How do I fix performance bottleneck at Sort stage?

Abhi700 · Post by **Abhi700** » Fri Feb 04, 2011 11:54 am

Hi,

One of my job is giving me serious bottleneck issues and any help in resolving that is highly appreciated.

I am using following job design :

Dataset --> joined to a DB2 table using join stage --> Filter Stage --> sort stage --> remove duplicate stage.

From Join stage to filter stage processing is fine, the job is able to process more than 100K rows per second. However at sort and remove duplicate stage this number drops to 2500 rows per second.

Please let me know if there anything I can do to improve processing speed in this job.

Thanks,

IBM Analytics Champion 2009 - 2020 · Post by **asorrell** » Fri Feb 04, 2011 12:14 pm

Can you post your APT configuration file here please? Just wondering what you have setup for scratch, etc.

ray.wurlod · Post by **ray.wurlod** » Fri Feb 04, 2011 1:43 pm

The rows/sec figure is meaningless.

Think about operation of a sort. It can't output any rows till all its input rows have arrived. However the clock starts running immediately the job starts. Therefore the actual rows/sec out of the Sort stage - indeed out of any blocking stage - will be substantially under-reported.

mavrick21 · Post by **mavrick21** » Fri Feb 04, 2011 4:33 pm

Ray,

Is rows/sec figure meaningless only for links out of blocking stage or for all links in a job?

Thanks

ray.wurlod · Post by **ray.wurlod** » Fri Feb 04, 2011 4:57 pm

Depends what you want to use it for. As a general rule I'd say it's meaningless everywhere (only a very few exceptions), since the clock is always running, even during startup, waiting for I/O to return, and so on. Also, row sizes vary, another factor mitigating against rows/sec being a particularly useful metric.

chulett · Post by **chulett** » Fri Feb 04, 2011 7:02 pm

If you've been here for any length of time, you'd know Ray considers rows/second to be a particularly useless metric.

mavrick21 · Post by **mavrick21** » Fri Feb 04, 2011 7:41 pm

I know. He had told the same when I attended his training a few years back

jwiles · Post by **jwiles** » Fri Feb 04, 2011 11:21 pm

Rows/sec is extremely useless if it's treated as if it's the instantaneous value out of that stage, which unfortunately many do. About the only place it may approach being somewhat useful is for the final link in a stream's path, and that's a stretch.

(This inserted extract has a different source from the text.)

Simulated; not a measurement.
{"formula": "C7H8N2O4S", "space_group": "P-1", "property": "relaxed structure and formation energy", "method": {"name": "r²SCAN+rVV10", "program": "dft", "known_error": "On molecular and organic crystals with hydrogen in our tests, none with a Hubbard U, it put 14 formation energies 0.1 eV per atom below their measured enthalpies, and made volumes 5% too small, on average. Its competing phases and elements may have used any of our builds. Put on one zero, their energies agreed within 0.13 meV per atom in nine of ten, but about one magnetic run in fifty ended in another state."}, "notes": ["The hull is built from a list of measured and predicted phases of these elements, in the same method. Most of those were relaxed by a learned potential and then loosely by DFT, which in a few left the potential's cell as it was.", "The formation energy leaves out zero-point energy, which matters with so much hydrogen, and in our tests those of compounds rich in N–H bonds lay 0.06 to 0.19 eV per atom below their measured enthalpies.", "The cohesive energy is relative to free atoms, and not to free molecules.", "An organic compound can lie far above the hull and still keep, since its bonds change only over high barriers.", "The groups are judged by their atoms' distances, and leave out bonds to metals.", "A label such as C1 counts that element's sites, in the structure's order.", "The formation energy is relative to graphite, H₂ molecules, O₂ molecules, N₂ molecules and orthorhombic S₈.", "Our list of phases has no other structure of this formula, so none was compared.", "In a crystal of molecules, the gap in r²SCAN+rVV10 was typically 35 to 45% narrower than by G₀W₀ in our tests."], "structure": {"cell": {"a": 6.658, "b": 8.046, "c": 8.564, "alpha": 99.74, "beta": 109.26, "gamma": 98.39}, "sites": [["C", "2i", -0.0032, 0.0406, 0.2186], ["C", "2i", 0.0681, 0.2162, 0.2347], ["C", "2i", 0.1049, 0.9681, 0.3495], ["C", "2i", 0.2427, 0.3136, 0.3798], ["C", "2i", 0.2789, 0.0611, 0.4939], ["C", "2i", 0.3471, 0.2361, 0.5072], ["C", "2i", 0.416, 0.6856, 0.8659], ["H", "2i", 0.058, 0.4236, 0.1224], ["H", "2i", 0.1353, 0.038, 0.893], ["H", "2i", 0.2914, 0.4512, 0.3922], ["H", "2i", 0.3568, -0.0004, 0.5935], ["H", "2i", 0.3448, 0.5532, 0.7926], ["H", "2i", 0.3946, 0.7782, 0.7858], ["H", "2i", 0.4122, 0.2991, 0.058], ["H", "2i", 0.4801, 0.3118, 0.6202], ["O", "2i", 0.1225, 0.2986, 0.7942], ["O", "2i", 0.1358, 0.7174, 0.4443], ["O", "2i", 0.2903, 0.6033, 0.1093], ["O", "2i", 0.3639, 0.9109, 0.0975], ["N", "2i", 0.0229, 0.6995, 0.8937], ["N", "2i", 0.0345, 0.7833, 0.3324], ["S", "2i", 0.2833, 0.7321, 0.0097]], "relaxed_in": "r²SCAN+rVV10", "before_relaxation": {"source": "a measured one from the Crystallography Open Database", "space_group": "P-1", "cell": {"a": 6.959, "b": 8.207, "c": 8.759, "alpha": 96.93, "beta": 111.05, "gamma": 99.78}, "sites": [["C", "2i", 0.0029, 0.0475, 0.2208], ["C", "2i", 0.0674, 0.2198, 0.2373], ["C", "2i", 0.1099, 0.9749, 0.3503], ["C", "2i", 0.2328, 0.3137, 0.3807], ["C", "2i", 0.2761, 0.0638, 0.4932], ["C", "2i", 0.3369, 0.2366, 0.5067], ["C", "2i", 0.4046, 0.692, 0.8709], ["H", "2i", 0.039, 0.4067, 0.121], ["H", "2i", 0.102, 0.021, 0.878], ["H", "2i", 0.27, 0.438, 0.39], ["H", "2i", 0.338, 0.005, 0.575], ["H", "2i", 0.3531, 0.5769, 0.8118], ["H", "2i", 0.3768, 0.7659, 0.7926], ["H", "2i", 0.4458, 0.2869, 0.066], ["H", "2i", 0.447, 0.296, 0.6], ["O", "2i", 0.1103, 0.2867, 0.7883], ["O", "2i", 0.1464, 0.7257, 0.4437], ["O", "2i", 0.2887, 0.6001, 0.1053], ["O", "2i", 0.3525, 0.9004, 0.0896], ["N", "2i", 0.0254, 0.6945, 0.8905], ["N", "2i", 0.0437, 0.7912, 0.3337], ["S", "2i", 0.2766, 0.7281, 0.0063]]}}, "values": {"formation_energy_eV_per_atom": -0.252, "energy_above_hull_meV_per_atom": 376, "cohesive_energy_eV_per_atom": 4.65, "band_gap_eV": 2.28, "gap_is_direct": false, "least_direct_gap_eV": 2.33, "density_g_per_cm3": 1.72, "volume_Å3_per_atom": 9.47, "magnetic_order": "none", "covalent_groups_of_non_metals_per_formula_unit": {"C7H8N2O4S": 1}, "dimensions_of_bonding": 0, "is_polar": false, "nearest_neighbours_Å": {"H–N": 1.02, "C–H": 1.08, "O–N": 1.23, "C–C": 1.39, "O–S": 1.44}, "neighbours": {"C1, C4, C5 and C6": "1 H at 1.08 Å and 2 C at 1.39 to 1.40 Å (C–C–C 118 to 121°)", "C2 and C3": "2 C at 1.39 to 1.40 Å and 1 N at 1.40 to 1.46 Å", "C7": "3 H at 1.09 Å and 1 S at 1.76 Å", "H1": "1 N at 1.02 Å, facing 1 O at 2.00 Å (N–H···O 155°)", "H2, H3, H4, H5, H6, H7 and H8": "1 C at 1.08 to 1.09 Å", "O1 and O2": "1 N at 1.23 Å", "O3 and O4": "1 S at 1.44 to 1.45 Å", "N1": "1 H at 1.02 Å, 1 C at 1.40 Å and 1 S at 1.64 Å (C–N–S 126°)", "N2": "2 O at 1.23 Å (123° apart) and 1 C at 1.46 Å", "S": "2 O at 1.44 and 1.45 Å (118° apart), 1 N at 1.64 Å and 1 C at 1.76 Å"}, "lowest_mixture_of_other_formulas": [{"formula": "(NH4)2SO4", "space_group": "Pna2_1", "share_of_atoms": 0.682, "formation_energy_eV_per_atom": -0.92, "structure_is_from": "the Materials Project"}, {"formula": "C", "share_of_atoms": 0.318}], "energy_above_that_mixture_meV_per_atom": 376}, "measured": ["Measured at 299 K: a = 6.959 Å, b = 8.207 Å, c = 8.759 Å, α = 96.93°, β = 111.05° and γ = 99.78° (Acta Crystallographica E, 2007; COD 2213173). The relaxed volume is 7.6% smaller. In the measured cell, the relaxed fractional coordinates put every atom but H within 0.12 Å of its measured place, and every H within 0.26 Å. A measured place of H is often rough, above all where it was found with X-rays, which hardly see H and put it too near the atom that it is bonded to.", "Measured: volume 10.25 Å³/atom (299 K, diffraction)."], "notes_on_the_results": {"notes": ["DFT reaches this structure both by itself and after a learned potential has taken the relaxation's first steps. No distortion of lower symmetry was looked for, except any that an order of spins or orbitals brings, so the crystal may be unstable against one.", "Its volume ends 8% smaller than in the measured structure from which it began. The calculation leaves out thermal and zero-point expansion.", "The strongest bonds, judged by their lengths, form separate C₇H₈O₄N₂S groups, and the shortest contact between those is H–O at 2.00 Å. Between atoms other than H it is O–N at 2.96 Å.", "No moments survive from a start with parallel spins.", "The band gap is indirect, from a point near k = (0.33, −0.58, 0.12) to the zone-boundary point k = (0.5, 0, −0.5). The least direct gap lies at a point near k = (0.33, 0.03, 0.13). Here k is in the reciprocal axes of the conventional cell."]}, "run_times": {"relaxation_and_ground_state": ["The learned potential PET-MAD, first guess at the structure, which DFT may not use (44 atoms): 25 s on 4 vCPUs (AMD EPYC).", "r²SCAN+rVV10 single point, 2 runs (44 atoms, 24 k-points, spin-polarised): 12 s each on 16 vCPUs (AMD EPYC).", "r²SCAN+rVV10 relaxation, 4 runs (44 atoms): from 10 s (36 k-points, 2 steps) to 39 s (96 k-points, 2 steps) on 16 vCPUs, summing to 99 s.", "r²SCAN+rVV10 single point with band energies, 3 runs (44 atoms, 36 k-points): from 9 s (bands at 15 k-points) to 22 s (bands at 118 k-points) on 16 vCPUs (AMD EPYC), summing to 49 s.", "Together these used 48 vCPU-minutes."]}}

Does the sort use the primary key column as the join? If so, you may be able to take advantage of that (Don't Sort...Previously Sorted) depending on how the data's partitioned for the join.

suman27 · Post by **suman27** » Sat Feb 05, 2011 2:57 pm

Hi Abhilash,

You can remove the duplicates in the sort stage itself if you are using same key for remove duplicates..
Increase the sort memory size in sort stage.Check whether it makes any difference in performance.

Regards,
Suman.

ThilSe · Post by **ThilSe** » Sun Feb 06, 2011 3:22 am

What is your target?

Abhi700 · Post by **Abhi700** » Sun Feb 06, 2011 12:13 pm

You can remove the duplicates in the sort stage itself if you are using same key for remove duplicates..
Increase the sort memory size in sort stage.Check whether it makes any difference in performance.

We are performing on remove duplicates on diferent keys.
My Target is DB2 table.
No of rows per sec is 100000rows/sec.

ThilSe · Post by **ThilSe** » Sun Feb 06, 2011 2:14 pm

What is the volume of records in the input dataset? Is the key used for partitioning distributing the records reasonably (doesn't create a bottleneck) without making the flow sequential?

Regards
Senthil

jhmckeever · Post by **jhmckeever** » Sun Feb 06, 2011 11:22 pm

Some questions:
- The stage is parallel?
- Partitioning is resulting in relatively even balance of rows across partitions?
- You're not performing an in-line 'pre-sort' on the input link are you? (I've seen this in many places)
- Have you considered playing with memory usage? ($APT_TSORT_STRESS_BLOCKSIZE)
- Your sort utility is "DataStage"